### PROMPT 1
Using the email about XMLEXISTS on legacy XML, explain in one or two sentences why it advises cleaning or fixing the wrong namespace with string tools.
### PROMPT 2
Does the email about XMLEXISTS on legacy XML agree with each of these statements? Answer yes or no for each and quote the words that decide it. (a) The XML is easy to read in Notepad++. (b) The error detail points to line 5. (c) PostgreSQL throws an error only some of the time.

Re: XMLEXISTS on legacy XML with malformed xmlns

From: Pavel Stehule <pavel(dot)stehule(at)gmail(dot)com>
To: Edson Richter <edsonrichter(at)hotmail(dot)com>
Cc: "pgsql-general(at)postgresql(dot)org >> PG-General Mailing List" <pgsql-general(at)postgresql(dot)org>
Subject: Re: XMLEXISTS on legacy XML with malformed xmlns
Date: 2016-02-12 17:32:07
Message-ID: CAFj8pRDMGkK0en0WdmMTYzErkSo1qNR8vhN-H8KGW6_W-q4XGg@mail.gmail.com
Views: Raw Message | Whole Thread | Download mbox | Resend email
Thread:
Lists: pgsql-general

2016-02-12 17:53 GMT+01:00 Edson Richter <edsonrichter(at)hotmail(dot)com>:

>
> 2016-02-12 1:53 GMT+01:00 Edson Richter <edsonrichter(at)hotmail(dot)com>:
>
>> Hi!
>>
>> I've some (about 1M records) containing legacy XML I would like to parse
>> and apply XMLEXISTS.
>>
>> This is the query:
>>
>> select * from xmllog
>> where xpath_exists(('//MyDocument[(at)DocNum = ''000411828'']'::text),
>> xmlparse(document cdataout));
>>
>> This is the error:
>>
>> ERRO: could not parse XML document
>> SQL state: 2200M
>> Detail: line 2: xmlns:leg: 'LEGACYAPP - SEND MSG EVENTS ABOUT' is not a
>> valid URI
>> <leg:sendmsgeventsabout xmlns:leg="LEGACYAPP - SEND MSG EVENTS ABOUT">
>> ^
>>
>> This is the sample XML with malformed xmlns (I've shortenet the data, but
>> the important thing here is the malformed xmlns):
>>
>> "<?xml version="1.0" encoding="utf-8" ?>
>> <leg:sendmsgeventsabout xmlns:leg="LEGACYAPP - SEND MSG EVENTS ABOUT">
>> <carrier xmlns="" controlnum="04503660000146">
>> <MyDocument DocNum="000511852">
>> <other_info>0</other_info>
>> <complement info (...)"
>>
>>
>> I can easly read this XML in Notepad++, and also in Java - but PostgreSQL
>> always throw error.
>>
>> Can you plase tell me how can make PostgreSQL ignore this malformed xmlns
>> and proceed processing the XML?
>>
>
> PostgreSQL uses libxml2, but the usage isn't too configurable. So my
> advice is using defensive strategy and clean/fix wrong namespace with
> string tools - replace function.

### STORED DATA
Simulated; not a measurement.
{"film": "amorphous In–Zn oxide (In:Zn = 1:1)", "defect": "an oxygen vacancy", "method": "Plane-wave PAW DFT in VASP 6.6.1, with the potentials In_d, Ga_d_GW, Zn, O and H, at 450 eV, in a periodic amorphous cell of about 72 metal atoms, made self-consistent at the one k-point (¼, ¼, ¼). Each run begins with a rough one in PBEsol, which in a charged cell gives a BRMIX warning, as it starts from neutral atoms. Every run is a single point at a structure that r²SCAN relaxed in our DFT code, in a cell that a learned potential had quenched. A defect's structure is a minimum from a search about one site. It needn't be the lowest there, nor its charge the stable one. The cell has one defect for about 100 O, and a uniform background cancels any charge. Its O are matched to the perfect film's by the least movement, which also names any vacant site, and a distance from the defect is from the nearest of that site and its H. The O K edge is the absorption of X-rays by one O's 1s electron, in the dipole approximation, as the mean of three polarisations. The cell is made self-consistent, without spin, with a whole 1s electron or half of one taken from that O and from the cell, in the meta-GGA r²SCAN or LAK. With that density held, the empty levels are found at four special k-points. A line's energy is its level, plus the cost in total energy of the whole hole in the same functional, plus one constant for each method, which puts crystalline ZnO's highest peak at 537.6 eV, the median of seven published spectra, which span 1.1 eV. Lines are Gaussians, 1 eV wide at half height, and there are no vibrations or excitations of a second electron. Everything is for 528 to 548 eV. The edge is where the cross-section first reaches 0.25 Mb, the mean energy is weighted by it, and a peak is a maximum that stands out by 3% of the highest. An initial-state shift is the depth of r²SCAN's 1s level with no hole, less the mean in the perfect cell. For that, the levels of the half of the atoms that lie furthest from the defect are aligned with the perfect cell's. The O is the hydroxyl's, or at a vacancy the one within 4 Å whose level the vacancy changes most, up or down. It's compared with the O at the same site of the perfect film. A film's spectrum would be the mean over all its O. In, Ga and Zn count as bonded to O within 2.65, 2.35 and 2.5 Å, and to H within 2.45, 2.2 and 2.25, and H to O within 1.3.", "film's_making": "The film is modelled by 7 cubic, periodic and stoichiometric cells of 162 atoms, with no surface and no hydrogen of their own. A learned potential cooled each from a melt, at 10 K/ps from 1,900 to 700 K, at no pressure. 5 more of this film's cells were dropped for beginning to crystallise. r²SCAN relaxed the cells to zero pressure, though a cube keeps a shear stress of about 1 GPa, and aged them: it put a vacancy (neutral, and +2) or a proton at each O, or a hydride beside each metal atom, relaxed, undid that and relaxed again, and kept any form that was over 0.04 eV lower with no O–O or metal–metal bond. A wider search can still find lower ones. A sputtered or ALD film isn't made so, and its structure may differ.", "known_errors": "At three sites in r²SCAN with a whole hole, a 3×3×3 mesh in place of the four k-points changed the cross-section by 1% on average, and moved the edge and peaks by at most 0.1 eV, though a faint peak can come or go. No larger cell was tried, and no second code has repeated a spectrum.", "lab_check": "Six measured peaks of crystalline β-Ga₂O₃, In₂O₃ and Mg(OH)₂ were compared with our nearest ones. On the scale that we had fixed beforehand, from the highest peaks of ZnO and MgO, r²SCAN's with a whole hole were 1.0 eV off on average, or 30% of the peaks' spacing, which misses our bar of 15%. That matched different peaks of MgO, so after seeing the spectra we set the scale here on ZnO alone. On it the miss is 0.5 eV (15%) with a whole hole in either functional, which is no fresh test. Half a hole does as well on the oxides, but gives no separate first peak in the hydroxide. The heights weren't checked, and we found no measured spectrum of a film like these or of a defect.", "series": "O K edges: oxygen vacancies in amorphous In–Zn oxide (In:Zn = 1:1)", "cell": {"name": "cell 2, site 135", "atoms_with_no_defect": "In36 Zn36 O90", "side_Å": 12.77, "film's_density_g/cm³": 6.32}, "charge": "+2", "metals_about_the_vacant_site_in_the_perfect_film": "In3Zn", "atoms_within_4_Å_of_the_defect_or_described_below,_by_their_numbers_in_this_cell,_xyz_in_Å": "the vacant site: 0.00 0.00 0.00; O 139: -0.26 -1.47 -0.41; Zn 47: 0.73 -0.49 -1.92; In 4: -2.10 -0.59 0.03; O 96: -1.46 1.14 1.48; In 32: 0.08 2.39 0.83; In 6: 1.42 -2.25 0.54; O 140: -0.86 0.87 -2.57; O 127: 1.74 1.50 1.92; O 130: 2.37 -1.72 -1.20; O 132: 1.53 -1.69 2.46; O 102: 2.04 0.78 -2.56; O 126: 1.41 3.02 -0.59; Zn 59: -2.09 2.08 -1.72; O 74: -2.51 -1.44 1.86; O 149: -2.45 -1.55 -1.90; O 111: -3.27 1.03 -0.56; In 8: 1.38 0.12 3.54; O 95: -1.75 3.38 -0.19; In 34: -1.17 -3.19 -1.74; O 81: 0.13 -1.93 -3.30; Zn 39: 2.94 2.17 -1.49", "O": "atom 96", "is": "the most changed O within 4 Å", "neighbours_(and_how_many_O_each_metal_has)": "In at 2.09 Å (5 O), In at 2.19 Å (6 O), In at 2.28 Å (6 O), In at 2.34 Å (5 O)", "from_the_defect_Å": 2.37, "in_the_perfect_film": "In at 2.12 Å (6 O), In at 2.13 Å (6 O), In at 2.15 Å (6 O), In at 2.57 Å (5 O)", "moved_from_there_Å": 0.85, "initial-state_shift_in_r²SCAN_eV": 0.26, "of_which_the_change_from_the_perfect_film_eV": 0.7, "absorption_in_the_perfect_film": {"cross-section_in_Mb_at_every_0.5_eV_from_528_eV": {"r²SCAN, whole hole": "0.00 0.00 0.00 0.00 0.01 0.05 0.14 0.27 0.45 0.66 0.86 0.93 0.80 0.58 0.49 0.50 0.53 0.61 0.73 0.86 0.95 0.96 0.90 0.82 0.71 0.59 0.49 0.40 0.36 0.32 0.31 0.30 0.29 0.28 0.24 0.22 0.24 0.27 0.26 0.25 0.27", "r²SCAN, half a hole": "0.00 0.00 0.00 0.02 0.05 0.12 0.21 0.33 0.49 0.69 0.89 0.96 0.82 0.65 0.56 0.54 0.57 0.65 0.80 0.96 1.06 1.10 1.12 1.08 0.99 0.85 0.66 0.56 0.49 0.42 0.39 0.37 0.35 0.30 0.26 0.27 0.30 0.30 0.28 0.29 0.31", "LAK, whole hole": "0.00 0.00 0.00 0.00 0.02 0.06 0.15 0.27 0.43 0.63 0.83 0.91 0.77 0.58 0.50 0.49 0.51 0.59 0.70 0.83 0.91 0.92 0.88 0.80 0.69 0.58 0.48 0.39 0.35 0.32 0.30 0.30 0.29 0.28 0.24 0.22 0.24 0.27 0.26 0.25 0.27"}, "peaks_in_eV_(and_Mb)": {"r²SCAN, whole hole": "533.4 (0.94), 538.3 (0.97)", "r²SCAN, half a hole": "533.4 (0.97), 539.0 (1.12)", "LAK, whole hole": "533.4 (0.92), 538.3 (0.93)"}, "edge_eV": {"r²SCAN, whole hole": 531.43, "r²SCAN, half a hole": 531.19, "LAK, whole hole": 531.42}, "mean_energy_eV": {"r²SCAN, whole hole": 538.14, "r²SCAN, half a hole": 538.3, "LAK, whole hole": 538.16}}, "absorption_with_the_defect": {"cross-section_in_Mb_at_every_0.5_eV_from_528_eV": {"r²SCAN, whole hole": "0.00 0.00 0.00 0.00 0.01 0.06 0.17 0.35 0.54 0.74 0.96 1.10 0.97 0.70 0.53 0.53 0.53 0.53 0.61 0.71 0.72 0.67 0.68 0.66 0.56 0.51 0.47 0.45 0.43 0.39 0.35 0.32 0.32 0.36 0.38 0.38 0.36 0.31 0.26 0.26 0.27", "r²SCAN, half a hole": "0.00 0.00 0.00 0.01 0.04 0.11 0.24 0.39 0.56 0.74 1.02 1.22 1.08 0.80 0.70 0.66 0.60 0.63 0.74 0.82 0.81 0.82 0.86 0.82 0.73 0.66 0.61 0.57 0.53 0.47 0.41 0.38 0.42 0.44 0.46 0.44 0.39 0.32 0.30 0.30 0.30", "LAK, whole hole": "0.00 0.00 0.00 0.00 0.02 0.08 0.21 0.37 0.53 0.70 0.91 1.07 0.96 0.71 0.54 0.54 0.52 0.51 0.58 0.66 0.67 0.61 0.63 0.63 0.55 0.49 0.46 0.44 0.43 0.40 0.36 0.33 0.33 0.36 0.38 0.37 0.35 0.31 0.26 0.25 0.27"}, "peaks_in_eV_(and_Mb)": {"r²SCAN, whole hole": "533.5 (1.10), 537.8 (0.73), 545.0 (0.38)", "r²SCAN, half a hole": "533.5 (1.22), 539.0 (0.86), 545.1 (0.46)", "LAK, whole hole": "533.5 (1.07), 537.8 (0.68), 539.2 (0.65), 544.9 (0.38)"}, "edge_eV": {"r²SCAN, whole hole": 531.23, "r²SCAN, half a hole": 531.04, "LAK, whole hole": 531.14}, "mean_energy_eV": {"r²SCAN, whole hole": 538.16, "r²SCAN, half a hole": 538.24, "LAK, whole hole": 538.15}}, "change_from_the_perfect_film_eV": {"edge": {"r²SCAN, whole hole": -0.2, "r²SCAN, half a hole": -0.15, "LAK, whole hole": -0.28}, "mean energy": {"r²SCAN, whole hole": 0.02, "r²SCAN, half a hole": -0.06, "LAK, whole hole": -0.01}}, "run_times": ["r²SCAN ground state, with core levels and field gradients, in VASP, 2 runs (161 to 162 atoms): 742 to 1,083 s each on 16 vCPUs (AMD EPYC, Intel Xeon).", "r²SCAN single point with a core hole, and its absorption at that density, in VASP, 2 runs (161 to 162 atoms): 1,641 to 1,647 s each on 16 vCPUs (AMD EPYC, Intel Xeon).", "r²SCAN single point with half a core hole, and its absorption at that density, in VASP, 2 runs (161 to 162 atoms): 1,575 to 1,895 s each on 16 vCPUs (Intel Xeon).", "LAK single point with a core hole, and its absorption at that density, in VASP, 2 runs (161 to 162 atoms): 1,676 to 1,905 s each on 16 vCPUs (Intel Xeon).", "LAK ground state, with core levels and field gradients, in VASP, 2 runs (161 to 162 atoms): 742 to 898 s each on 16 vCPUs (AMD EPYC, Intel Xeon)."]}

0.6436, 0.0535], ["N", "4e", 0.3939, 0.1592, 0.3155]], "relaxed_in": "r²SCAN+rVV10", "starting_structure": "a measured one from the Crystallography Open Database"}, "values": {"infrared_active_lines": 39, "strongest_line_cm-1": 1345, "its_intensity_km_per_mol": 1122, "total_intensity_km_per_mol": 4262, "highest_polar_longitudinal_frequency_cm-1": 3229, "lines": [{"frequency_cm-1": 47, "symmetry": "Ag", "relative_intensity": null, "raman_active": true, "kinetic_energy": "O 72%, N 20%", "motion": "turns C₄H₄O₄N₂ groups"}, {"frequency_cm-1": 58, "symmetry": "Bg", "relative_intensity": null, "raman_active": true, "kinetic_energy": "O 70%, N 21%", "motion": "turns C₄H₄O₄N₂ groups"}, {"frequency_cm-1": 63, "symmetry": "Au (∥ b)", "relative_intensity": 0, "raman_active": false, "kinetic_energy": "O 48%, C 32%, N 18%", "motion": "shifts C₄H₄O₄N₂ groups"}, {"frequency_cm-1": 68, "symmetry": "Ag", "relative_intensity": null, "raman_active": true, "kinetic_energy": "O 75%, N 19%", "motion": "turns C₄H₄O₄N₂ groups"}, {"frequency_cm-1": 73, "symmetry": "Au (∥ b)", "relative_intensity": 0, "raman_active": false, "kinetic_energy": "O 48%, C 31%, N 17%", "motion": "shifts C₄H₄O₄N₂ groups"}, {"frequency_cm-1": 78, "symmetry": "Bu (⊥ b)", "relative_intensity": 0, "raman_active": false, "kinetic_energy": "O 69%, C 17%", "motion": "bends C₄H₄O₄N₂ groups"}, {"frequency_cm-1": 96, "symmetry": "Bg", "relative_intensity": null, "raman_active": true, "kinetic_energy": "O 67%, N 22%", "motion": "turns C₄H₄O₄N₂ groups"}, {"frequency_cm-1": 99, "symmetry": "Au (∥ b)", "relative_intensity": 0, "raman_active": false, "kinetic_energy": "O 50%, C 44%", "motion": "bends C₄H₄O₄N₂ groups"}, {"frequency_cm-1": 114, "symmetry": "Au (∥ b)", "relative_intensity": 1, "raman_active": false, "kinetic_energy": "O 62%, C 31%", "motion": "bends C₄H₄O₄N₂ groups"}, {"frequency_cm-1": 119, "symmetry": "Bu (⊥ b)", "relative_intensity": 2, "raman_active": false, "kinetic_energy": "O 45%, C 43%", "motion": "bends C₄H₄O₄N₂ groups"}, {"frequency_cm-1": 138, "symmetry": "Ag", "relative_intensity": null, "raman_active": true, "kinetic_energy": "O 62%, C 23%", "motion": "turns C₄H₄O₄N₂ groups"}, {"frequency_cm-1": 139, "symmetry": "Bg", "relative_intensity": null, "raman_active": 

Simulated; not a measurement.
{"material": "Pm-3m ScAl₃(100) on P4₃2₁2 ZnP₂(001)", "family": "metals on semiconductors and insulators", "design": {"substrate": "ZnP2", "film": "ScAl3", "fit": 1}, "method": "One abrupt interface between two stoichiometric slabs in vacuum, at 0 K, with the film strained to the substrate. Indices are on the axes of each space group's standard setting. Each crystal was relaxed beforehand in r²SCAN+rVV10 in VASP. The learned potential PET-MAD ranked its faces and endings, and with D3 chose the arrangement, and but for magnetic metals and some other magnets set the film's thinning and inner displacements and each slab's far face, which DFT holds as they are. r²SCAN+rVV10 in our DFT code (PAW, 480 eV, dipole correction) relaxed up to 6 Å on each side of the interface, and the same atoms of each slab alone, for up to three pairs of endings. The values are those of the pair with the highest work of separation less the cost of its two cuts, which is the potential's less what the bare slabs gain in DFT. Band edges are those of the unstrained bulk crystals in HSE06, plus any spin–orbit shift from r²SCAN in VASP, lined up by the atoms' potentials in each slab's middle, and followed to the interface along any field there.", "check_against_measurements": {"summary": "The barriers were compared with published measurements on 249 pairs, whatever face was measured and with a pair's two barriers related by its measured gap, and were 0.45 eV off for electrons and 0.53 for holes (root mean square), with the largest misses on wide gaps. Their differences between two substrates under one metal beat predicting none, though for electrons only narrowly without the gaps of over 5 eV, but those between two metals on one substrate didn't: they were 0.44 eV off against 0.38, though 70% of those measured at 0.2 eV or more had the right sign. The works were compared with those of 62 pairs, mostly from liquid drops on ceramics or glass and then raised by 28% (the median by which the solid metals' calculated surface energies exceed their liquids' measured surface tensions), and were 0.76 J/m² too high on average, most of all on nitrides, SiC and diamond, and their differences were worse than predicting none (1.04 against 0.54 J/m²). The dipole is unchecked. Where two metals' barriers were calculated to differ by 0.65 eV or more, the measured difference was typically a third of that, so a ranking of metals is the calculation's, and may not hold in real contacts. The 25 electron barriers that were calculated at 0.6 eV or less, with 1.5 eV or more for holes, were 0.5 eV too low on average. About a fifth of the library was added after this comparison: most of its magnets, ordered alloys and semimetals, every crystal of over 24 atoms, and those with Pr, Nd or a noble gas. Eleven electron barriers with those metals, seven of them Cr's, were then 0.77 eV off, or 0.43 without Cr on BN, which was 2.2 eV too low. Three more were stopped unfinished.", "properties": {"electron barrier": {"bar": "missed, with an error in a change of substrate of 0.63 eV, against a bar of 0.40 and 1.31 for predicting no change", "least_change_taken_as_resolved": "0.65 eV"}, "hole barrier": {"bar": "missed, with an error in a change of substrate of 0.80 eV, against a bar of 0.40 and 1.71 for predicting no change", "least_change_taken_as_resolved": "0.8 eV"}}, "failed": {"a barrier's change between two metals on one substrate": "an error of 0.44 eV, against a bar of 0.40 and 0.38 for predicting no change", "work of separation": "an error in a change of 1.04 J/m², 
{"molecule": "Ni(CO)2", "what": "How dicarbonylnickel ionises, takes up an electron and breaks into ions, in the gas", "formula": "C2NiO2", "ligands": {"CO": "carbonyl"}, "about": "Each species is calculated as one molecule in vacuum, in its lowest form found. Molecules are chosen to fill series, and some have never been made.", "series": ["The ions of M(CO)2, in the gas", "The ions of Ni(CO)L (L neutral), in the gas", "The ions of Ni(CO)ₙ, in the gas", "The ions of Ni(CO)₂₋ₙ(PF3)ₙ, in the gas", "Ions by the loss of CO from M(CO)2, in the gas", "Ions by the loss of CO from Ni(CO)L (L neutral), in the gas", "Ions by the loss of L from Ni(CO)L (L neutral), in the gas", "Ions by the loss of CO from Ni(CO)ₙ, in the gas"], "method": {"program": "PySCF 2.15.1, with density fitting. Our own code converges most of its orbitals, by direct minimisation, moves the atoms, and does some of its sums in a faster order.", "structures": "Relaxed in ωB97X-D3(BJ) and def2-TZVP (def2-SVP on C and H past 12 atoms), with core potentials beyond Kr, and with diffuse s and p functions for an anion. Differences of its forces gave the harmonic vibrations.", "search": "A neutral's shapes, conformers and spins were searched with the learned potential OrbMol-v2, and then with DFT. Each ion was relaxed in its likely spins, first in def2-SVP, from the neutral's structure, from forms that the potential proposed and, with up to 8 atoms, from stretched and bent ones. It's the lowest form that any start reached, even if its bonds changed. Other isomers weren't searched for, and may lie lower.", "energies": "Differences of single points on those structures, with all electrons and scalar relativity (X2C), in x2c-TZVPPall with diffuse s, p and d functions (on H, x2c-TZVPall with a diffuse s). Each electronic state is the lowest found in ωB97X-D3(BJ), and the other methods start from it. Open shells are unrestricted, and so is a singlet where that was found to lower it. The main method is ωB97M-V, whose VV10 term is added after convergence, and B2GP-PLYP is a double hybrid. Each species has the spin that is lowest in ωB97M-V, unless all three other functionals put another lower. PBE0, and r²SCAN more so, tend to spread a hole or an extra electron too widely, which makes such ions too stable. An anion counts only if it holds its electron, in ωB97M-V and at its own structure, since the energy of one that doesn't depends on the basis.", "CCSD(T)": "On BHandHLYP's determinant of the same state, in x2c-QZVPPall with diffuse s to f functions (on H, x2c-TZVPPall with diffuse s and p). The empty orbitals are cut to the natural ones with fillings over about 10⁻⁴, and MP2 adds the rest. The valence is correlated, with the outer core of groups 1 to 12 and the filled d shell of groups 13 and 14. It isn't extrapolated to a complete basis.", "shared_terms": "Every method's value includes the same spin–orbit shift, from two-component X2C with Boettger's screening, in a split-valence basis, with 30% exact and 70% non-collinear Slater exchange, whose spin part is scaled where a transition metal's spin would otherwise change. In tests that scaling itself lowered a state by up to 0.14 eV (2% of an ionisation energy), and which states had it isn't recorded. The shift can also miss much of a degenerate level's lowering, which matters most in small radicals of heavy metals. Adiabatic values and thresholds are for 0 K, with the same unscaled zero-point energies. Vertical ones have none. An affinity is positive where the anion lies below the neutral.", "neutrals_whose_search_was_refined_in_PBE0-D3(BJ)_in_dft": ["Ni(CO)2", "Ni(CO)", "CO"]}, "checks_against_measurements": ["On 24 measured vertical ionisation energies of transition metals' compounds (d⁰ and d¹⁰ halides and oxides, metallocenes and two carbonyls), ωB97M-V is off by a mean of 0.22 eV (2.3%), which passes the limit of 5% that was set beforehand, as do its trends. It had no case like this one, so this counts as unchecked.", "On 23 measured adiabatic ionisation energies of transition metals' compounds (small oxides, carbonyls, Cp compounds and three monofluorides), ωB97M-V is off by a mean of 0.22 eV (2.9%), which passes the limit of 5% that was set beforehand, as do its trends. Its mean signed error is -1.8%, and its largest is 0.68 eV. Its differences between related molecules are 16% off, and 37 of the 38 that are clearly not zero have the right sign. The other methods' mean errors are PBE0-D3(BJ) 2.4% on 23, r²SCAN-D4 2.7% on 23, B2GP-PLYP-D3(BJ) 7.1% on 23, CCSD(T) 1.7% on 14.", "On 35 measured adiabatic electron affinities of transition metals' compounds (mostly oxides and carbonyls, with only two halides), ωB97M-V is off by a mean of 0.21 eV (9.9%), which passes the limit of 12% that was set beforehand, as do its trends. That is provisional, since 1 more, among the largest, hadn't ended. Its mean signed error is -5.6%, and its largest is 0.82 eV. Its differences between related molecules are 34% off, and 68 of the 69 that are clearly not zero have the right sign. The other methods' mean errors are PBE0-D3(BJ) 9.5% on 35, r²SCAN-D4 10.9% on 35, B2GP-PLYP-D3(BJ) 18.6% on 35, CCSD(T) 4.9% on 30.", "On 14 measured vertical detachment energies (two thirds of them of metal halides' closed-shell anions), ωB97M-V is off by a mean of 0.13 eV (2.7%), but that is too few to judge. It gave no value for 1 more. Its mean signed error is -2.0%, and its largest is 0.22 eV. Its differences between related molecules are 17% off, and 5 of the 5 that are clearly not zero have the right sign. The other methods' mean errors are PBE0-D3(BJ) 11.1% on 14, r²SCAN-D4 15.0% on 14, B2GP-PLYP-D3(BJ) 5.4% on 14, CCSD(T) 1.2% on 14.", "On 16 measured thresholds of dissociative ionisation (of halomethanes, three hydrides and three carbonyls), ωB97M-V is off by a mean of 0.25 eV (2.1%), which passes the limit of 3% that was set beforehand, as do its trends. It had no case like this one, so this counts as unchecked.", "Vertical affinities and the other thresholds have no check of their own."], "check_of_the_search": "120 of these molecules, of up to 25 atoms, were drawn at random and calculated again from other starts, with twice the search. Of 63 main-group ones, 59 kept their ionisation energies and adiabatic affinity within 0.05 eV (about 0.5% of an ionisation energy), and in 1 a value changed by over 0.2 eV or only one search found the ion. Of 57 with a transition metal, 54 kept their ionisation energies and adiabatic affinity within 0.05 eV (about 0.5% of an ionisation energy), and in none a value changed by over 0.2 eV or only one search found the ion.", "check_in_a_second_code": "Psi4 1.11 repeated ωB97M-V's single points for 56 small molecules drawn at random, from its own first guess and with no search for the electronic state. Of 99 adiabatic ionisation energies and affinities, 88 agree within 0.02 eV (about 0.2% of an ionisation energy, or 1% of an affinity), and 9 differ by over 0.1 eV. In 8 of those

### RESPONSE BOX 1
PostgreSQL uses libxml2, but the usage isn't too configurable. The advice is therefore a defensive strategy: clean or fix the wrong namespace with the replace function.

### RESPONSE BOX 2
(a) Yes: "I can easly read this XML in Notepad++".
(b) No: "Detail: line 2".
(c) No: "always throw error".